Failure to communicate leads to wrongful dismissal damages award against employer

A recent decision of an Ontario court demonstrates the importance of taking a pro-active approach to reintegrating employees who have been off work due to injury or illness into the workplace. The decision, Mitri v. Weidmuller Ltd. (June 14, 2004), involved an employee with 10 years of service who had incurred injuries in an automobile accident in May 1999. She had been off work for two years when her employment was terminated. Three months after her accident, the employer’s benefits carrier had advised her that she was ineligible for long-term disability benefits because she was not so disabled as to be totally incapable of performing the essential duties of her position.

The insurer also told the employee that she should return to work on a gradual basis; and the employer followed up by offering her a part-time position. The employee did not feel able to return to work but did keep the company advised of her progress on a regular basis.

Two years after the accident, the employee was contacted by the employer and advised that, if she did not return to work by June 15, 2001, it would assume that she had resigned her position. This letter was based on an assertion by the employer that the employee had advised it that she would be returning to work on June 1, 2001. The employee denied this assertion. When the employee did not return to work on the specified date, the employer terminated her employment.
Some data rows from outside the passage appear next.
Relaxed structures: Ir(001) on NaTaO3(001) (orthorhombic perovskite structure)

The metal film is strained to fit the substrate, and the learned potential PET-MAD placed it. DFT then relaxed the substrate's upper half and the film's two nearest planes, with the rest of the film rigid.

The substrate's slab alone (8 Na, 24 O and 8 Ta atoms), relaxed in r2SCAN+rVV10:
40
Lattice="5.5038 0 0 0 7.7425 0 0 0 28.5929" pbc="T T F"
O 1.671 0.068 5.5
O 1.671 3.806 5.5
Na 2.884 5.808 6.002
O 5.296 5.808 6.092
Na 2.881 1.936 6.284
O 5.274 1.937 6.453
Ta 0.219 3.908 6.546
Ta 0.219 7.707 6.546
O 3.812 4.049 7.518
O 3.812 7.566 7.518
O 1.047 4.083 8.182
O 1.047 7.533 8.182
O 2.613 1.936 8.829
Ta 2.897 0.017 9.145
Ta 2.897 3.856 9.145
Na 0.255 1.936 9.333
Na 5.495 5.808 9.321
O 2.808 5.807 9.508
O 4.342 0.29 10.346
O 4.342 3.581 10.346
O 1.609 0.236 10.83
O 1.609 3.636 10.83
O 0.004 5.807 11.639
Na 3 1.935 11.806
Na 2.758 5.806 11.805
Ta 0.135 0.009 12.004
Ta 0.134 3.861 12.004
O 5.371 1.935 12.288
O 3.779 4.06 12.96
O 3.779 7.552 12.96
O 1.031 4.051 13.641
O 1.031 7.562 13.641
Ta 2.949 3.904 14.597
Ta 2.949 7.708 14.597
O 2.495 1.935 14.695
Na 0.106 1.935 14.867
O 2.53 5.806 15.042
Na 0.108 5.806 15.151
O 4.395 0.067 15.649
O 4.395 3.802 15.649

The strained film alone (24 Ir atoms), relaxed in r2SCAN+rVV10:
24
Lattice="5.5038 0 0 0 7.7425 0 0 0 28.5929" pbc="T T F"
Ir 1.531 2.252 17.903
Ir 4.283 2.252 17.903
Ir 1.531 4.833 17.903
Ir 4.283 4.833 17.903
Ir 1.531 7.413 17.903
Ir 4.283 7.413 17.903
Ir 0.156 0.961 19.76
Ir 2.908 0.961 19.76
Ir 0.156 3.542 19.76
Ir 2.908 3.542 19.76
Ir 0.156 6.123 19.76
Ir 2.908 6.123 19.76
Ir 1.532 2.253 21.724
Ir 4.284 2.253 21.724
Ir 1.532 4.833 21.724
Ir 4.284 4.833 21.724
Ir 1.532 7.414 21.724
Ir 4.284 7.414 21.724
Ir 0.156 0.962 23.641
Ir 2.908 0.962 23.641
Ir 0.156 3.543 23.641
Ir 2.908 3.543 23.641
Ir 0.156 6.124 23.641
Ir 2.908 6.124 23.641

Relaxed crystal structures

RbTiTe2 (R3m), relaxed in r2SCAN:
{"group": "R3m", "cell": {"a": 4.231, "c": 25.262}, "sites": [["Rb", "3a", 0, 0, 0], ["Ti", "3a", 0, 0, 0.1678], ["Te", "3a", 0, 0, 0.5617], ["Te", "3a", 0, 0, 0.7734]]}

HgVS2 (P2/c), relaxed in r2SCAN:
{"group": "P2/c", "cell": {"a": 9.271, "b": 3.302, "c": 5.72, "beta": 104.74}, "sites": [["Hg", "2e", 0, 0.0065, 0.25], ["V", "2f", 0.5, 0.7992, 0.25], ["S", "4g", 0.3428, 0.2688, 0.3528]]}

NaNiS2 (R3m), relaxed in r2SCAN:
{"group": "R3m", "cell": {"a": 3.465, "c": 19.546}, "sites": [["Na", "3a", 0, 0, 0], ["Ni", "3a", 0, 0, 0.1669], ["S", "3a", 0, 0, 0.5627], ["S", "3a", 0, 0, 0.7709]]}

NaFeS2 (R3m), relaxed in r2SCAN:
{"group": "R3m", "cell": {"a": 3.593, "c": 19.859}, "sites": [["Na", "3a", 0, 0, 0], ["Fe", "3a", 0, 0, 0.1682], ["S", "3a", 0, 0, 0.5684], ["S", "3a", 0, 0, 0.7671]]}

COURT: NO FRUSTRATION OF EMPLOYMENT CONTRACT

At the trial of the employee’s wrongful dismissal action, the employer argued that it was entitled to treat the employee’s failure to return to work as a frustration of her employment contract. The Court disagreed. It found that the employee had not, in fact, indicated that she would be returning to work on June 1 and, pointing to a disability assessment completed in August 2001, that she was not permanently disabled from performing her job. That assessment, which the employee had not told the employer she would be undergoing, had revealed that only minor accommodative measures were required for her to resume her position.
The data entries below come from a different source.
Relaxed structures: AsSb3STe2Se3

In AsSb3STe2Se3, one Sb atom in 9 (next to 2 S, 2 Se and 1 Te) was replaced by Si, Ti or Ge. All runs used one cell of 30 atoms, in which the atoms and the lattice relaxed.

AsSb3STe2Se3 (Cm), relaxed in PBEsol:
{"group": "Cm", "cell": {"a": 14.388, "b": 3.971, "c": 9.637, "beta": 97.71}, "sites": [["As", "2a", 0.2477, 0.5, 0.8216], ["S", "2a", 0.3411, 0.5, 0.3313], ["Sb", "2a", 0.0067, 0, 0.7846], ["Sb", "2a", 0.2406, 0, 0.1912], ["Sb", "2a", 0.4856, 0.5, 0.2112], ["Se", "2a", 0.1401, 0.5, 0.9962], ["Se", "2a", 0.1624, 0, 0.6653], ["Se", "2a", 0.4224, 0, 0.6308], ["Te", "2a", 0.0881, 0.5, 0.3838], ["Te", "2a", 0.3653, 0, 0.984]]}

Si substituting for Sb (next to 2 S, 2 Se and 1 Te) in AsSb3STe2Se3 (Cm), 1 in 9, relaxed in PBEsol:
30
Lattice="7.0679 -5.8893 -0.1518 -7.0679 -5.8893 0.1518 1.0977 0 -9.6438" pbc="T T T"
Te 2.927 -9.797 -9.58
Te 3.011 -5.889 -9.622
Te 2.927 -1.982 -9.58
Se -0.861 -9.846 -9.542
Se -0.88 -5.889 -9.542
Se -0.861 -1.932 -9.542
As 4.451 -7.828 -8.046
As 4.451 -3.95 -8.046
As -2.62 -5.889 -7.828
Sb 7.863 -5.889 -7.673
Sb 0.776 -7.85 -7.564
Sb 0.776 -3.929 -7.564
Se 5.483 -5.889 -6.507
Se -1.593 -7.827 -6.348
Se -1.593 -3.952 -6.348
Se 1.813 -9.805 -6.068
Se 1.835 -5.889 -6.095
Se 1.813 -1.973 -6.068
Te -0.86 -9.787 -3.703
Te -0.871 -5.889 -3.728
Te -0.86 -1.991 -3.703
S 2.715 -7.663 -3.177
S 2.715 -4.116 -3.177
S -4.48 -5.889 -3.045
Sb 0.465 -7.823 -2.094
Sb 0.465 -3.956 -2.094
Sb -6.714 -5.889 -1.907
Si 3.75 -5.889 -1.932
Sb -3.141 -7.917 -1.733
Sb -3.141 -3.862 -1.733

Ti substituting for Sb (next to 2 S, 2 Se and 1 Te) in AsSb3STe2Se3 (Cm), 1 in 9, spin-polarized, relaxed in PBEsol:
30
Lattice="7.1091 -5.87 -0.1026 -7.1091 -5.87 0.1026 1.0292 0 -9.5412" pbc="T T T"
Te 2.909 -9.778 -9.454
Se -0.94 -5.87 -9.503
Te 2.909 -1.962 -9.454
As 4.385 -7.787 -7.921
As 4.385 -3.953 -7.921
As -2.669 -5.87 -7.799
Sb 0.775 -7.824 -7.489
Sb 7.835 -5.87 -7.522
Sb 0.775 -3.916 -7.489
Se -1.639 -7.866 -6.374
Se 5.406 -5.87 -6.43
Se -1.639 -3.874 -6.374
Se 1.76 -5.87 -5.994
Se 1.701 -9.781 -5.933
Se 1.701 -1.959 -5.933
Te -0.844 -5.87 -3.667
Te -1.078 -9.914 -3.488
Te -1.078 -1.826 -3.488
S 2.733 -7.653 -3.097
S -4.469 -5.87 -3.14
S 2.733 -4.087 -3.097
Sb 0.453 -7.793 -1.976
Sb 0.453 -3.947 -1.976
Ti 4.064 -5.87 -1.916
Sb -3.18 -7.854 -1.83
Sb -6.633 -5.87 -1.801
Sb -3.18 -3.886 -1.83
Se -2.068 -9.921 -0.082
Te 1.951 -5.87 -0.053
Se -2.068 -1.819 -0.082

Ge substituting for Sb (next to 2 S, 2 Se and 1 Te) in AsSb3STe2Se3 (Cm), 1 in 9, relaxed in PBEsol:
30
Lattice="7.0742 -5.9037 -0.1611 -7.0742 -5.9037 0.1611 1.099 0 -9.6547" pbc="T T T"
Te 2.936 -9.837 -9.59
Te 2.977 -5.904 -9.631
Te 2.936 -1.97 -9.59
Se -0.866 -9.855 -9.54
Se -0.86 -5.904 -9.502
Se -0.866 -1.953 -9.54
As 4.441 -7.855 -8.052
As 4.441 -3.952 -8.052
As -2.607 -5.904 -7.822
Sb 7.851 -5.904 -7.703
Sb 0.775 -7.863 -7.564
Sb 0.775 -3.944 -7.564
Se 5.47 -5.904 -6.527
Se -1.595 -7.865 -6.35
Se -1.595 -3.943 -6.35
Se 1.804 -9.841 -6.081
Se 1.813 -5.904 -6.078
Se 1.804 -1.966 -6.081
Te -0.871 -9.82 -3.699
Te -0.835 -5.904 -3.712
Te -0.871 -1.987 -3.699
S 2.685 -7.831 -3.233
S 2.685 -3.977 -3.233
S -4.465 -5.904 -3.072
Sb 0.48 -7.865 -2.089
Sb 0.48 -3.943 -2.089
Sb -6.684 -5.904 -1.917
Ge 3.872 -5.904 -1.906
Sb -3.164 -7.926 -1.757
Sb -3.164 -3.881 -1.757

The Court went on to express the view that, given the employee’s length of service, the employer had an obligation to offer her a specific plan for her return to work. It found that the employer’s offer of part-time work was not sufficient:

    “The references to the offers of part-time work … do not persuade me that viable part-time work was in fact offered to [the employee]. A letter offering a gradual return to work should have been sent to [the employee]. [The employee] should have been given an opportunity to comply with a reasonable plan of reintroduction to her employment.”
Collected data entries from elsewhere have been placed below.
Relaxed surfaces of ScWSi (Pnma)

Miller indices refer to the conventional cell with roughly a = 7.0 Å, b = 3.5 Å, c = 8.2 Å. A slab's termination, or an adsorbate's site, needn't be the most stable one. Unless it was free, the lattice is the bulk crystal's, which may come from another functional.

A (101) slab with F added as an adsorbate (FSc16Si16W16), relaxed in r2SCAN with the first 24 atoms held:
49
Lattice="7.0709 0 0 0 10.7561 0 0 0 24.2897" pbc="T T F"
Si 0.884 8.238 6.216
Si 4.419 8.238 6.216
Sc 2.652 10.284 6.31
Sc 6.187 10.284 6.31
Sc 0.884 5.386 6.688
Sc 4.419 5.386 6.688
W 2.652 2.881 7.355
W 6.187 2.881 7.355
Si 0.884 1.075 7.676
Si 4.419 1.075 7.676
W 2.652 7.541 7.881
W 6.187 7.541 7.881
W 0.884 9.414 8.652
W 4.419 9.414 8.652
Si 2.652 5.103 8.752
Si 6.187 5.103 8.752
W 0.884 3.327 9.168
W 4.419 3.327 9.168
Sc 2.652 0.814 9.791
Sc 6.187 0.814 9.791
Sc 0.884 6.548 10.225
Sc 4.419 6.548 10.225
Si 2.652 8.681 10.303
Si 6.187 8.681 10.303
Si 0.884 2.082 11.486
Si 4.419 2.069 11.491
Sc 2.666 4.202 11.555
Sc 6.173 4.202 11.555
Sc 4.419 9.938 11.998
Sc 0.884 9.951 11.977
W 2.648 7.436 12.631
W 6.191 7.436 12.631
Si 0.884 5.649 12.979
W 2.645 1.34 13.137
W 6.193 1.34 13.137
Si 4.419 5.659 13.061
W 0.884 3.232 13.91
W 4.419 3.219 13.905
Si 2.628 9.674 14.098
Si 6.211 9.674 14.098
W 4.419 7.886 14.433
W 0.884 7.867 14.479
Sc 2.594 5.368 15.125
Sc 6.245 5.368 15.125
Sc 4.419 0.458 15.447
Sc 0.884 0.516 15.475
Si 2.673 2.531 15.567
Si 6.165 2.531 15.567
F 0.884 6.362 16.103

A (101) slab with F added as an adsorbate (FSc16Si16W16), relaxed in r2SCAN with the first 24 atoms held:
49
Lattice="7.0709 0 0 0 10.7561 0 0 0 24.2897" pbc="T T F"
Si 0.884 8.238 6.216
Si 4.419 8.238 6.216
Sc 2.652 10.284 6.31
Sc 6.187 10.284 6.31
Sc 0.884 5.386 6.688
Sc 4.419 5.386 6.688
W 2.652 2.881 7.355
W 6.187 2.881 7.355
Si 0.884 1.075 7.676
Si 4.419 1.075 7.676
W 2.652 7.541 7.881
W 6.187 7.541 7.881
W 0.884 9.414 8.652
W 4.419 9.414 8.652
Si 2.652 5.103 8.752
Si 6.187 5.103 8.752
W 0.884 3.327 9.168
W 4.419 3.327 9.168
Sc 2.652 0.814 9.791
Sc 6.187 0.814 9.791
Sc 0.884 6.548 10.225
Sc 4.419 6.548 10.225
Si 2.652 8.681 10.303
Si 6.187 8.681 10.303
Si 0.885 2.064 11.495
Si 4.419 2.064 11.495
Sc 2.652 4.191 11.574
Sc 6.187 4.204 11.57
Sc 0.902 9.946 12
Sc 4.401 9.946 12
W 2.652 7.441 12.619
W 6.187 7.423 12.602
Si 0.894 5.662 13.03
Si 4.41 5.662 13.03
W 2.652 1.327 13.155
W 6.187 1.354 13.171
W 0.916 3.225 13.887
W 4.387 3.225 13.887
Si 6.187 9.664 14.027
Si 2.652 9.727 14.21
W 0.89 7.888 14.425
W 4.413 7.888 14.425
Sc 2.652 5.374 15.108
Sc 6.187 5.437 15.086
Si 6.187 2.677 15.505
Si 2.652 2.459 15.572
Sc 0.705 0.431 15.66
Sc 4.598 0.431 15.66
F 6.187 10.627 16.896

As a result, the Court awarded the employee damages in lieu of seven months’ notice.

In Our View

This case appears to be marked by several failures of communication: the employer’s erroneous impression that the employee had given a firm date for her return to work, its failure to offer detailed accommodative measures, and the employee’s failure to advise the employer that she was obtaining an assessment. All this despite the fact that the evidence showed that she had been in regular contact with the employer regarding the progress of her recovery.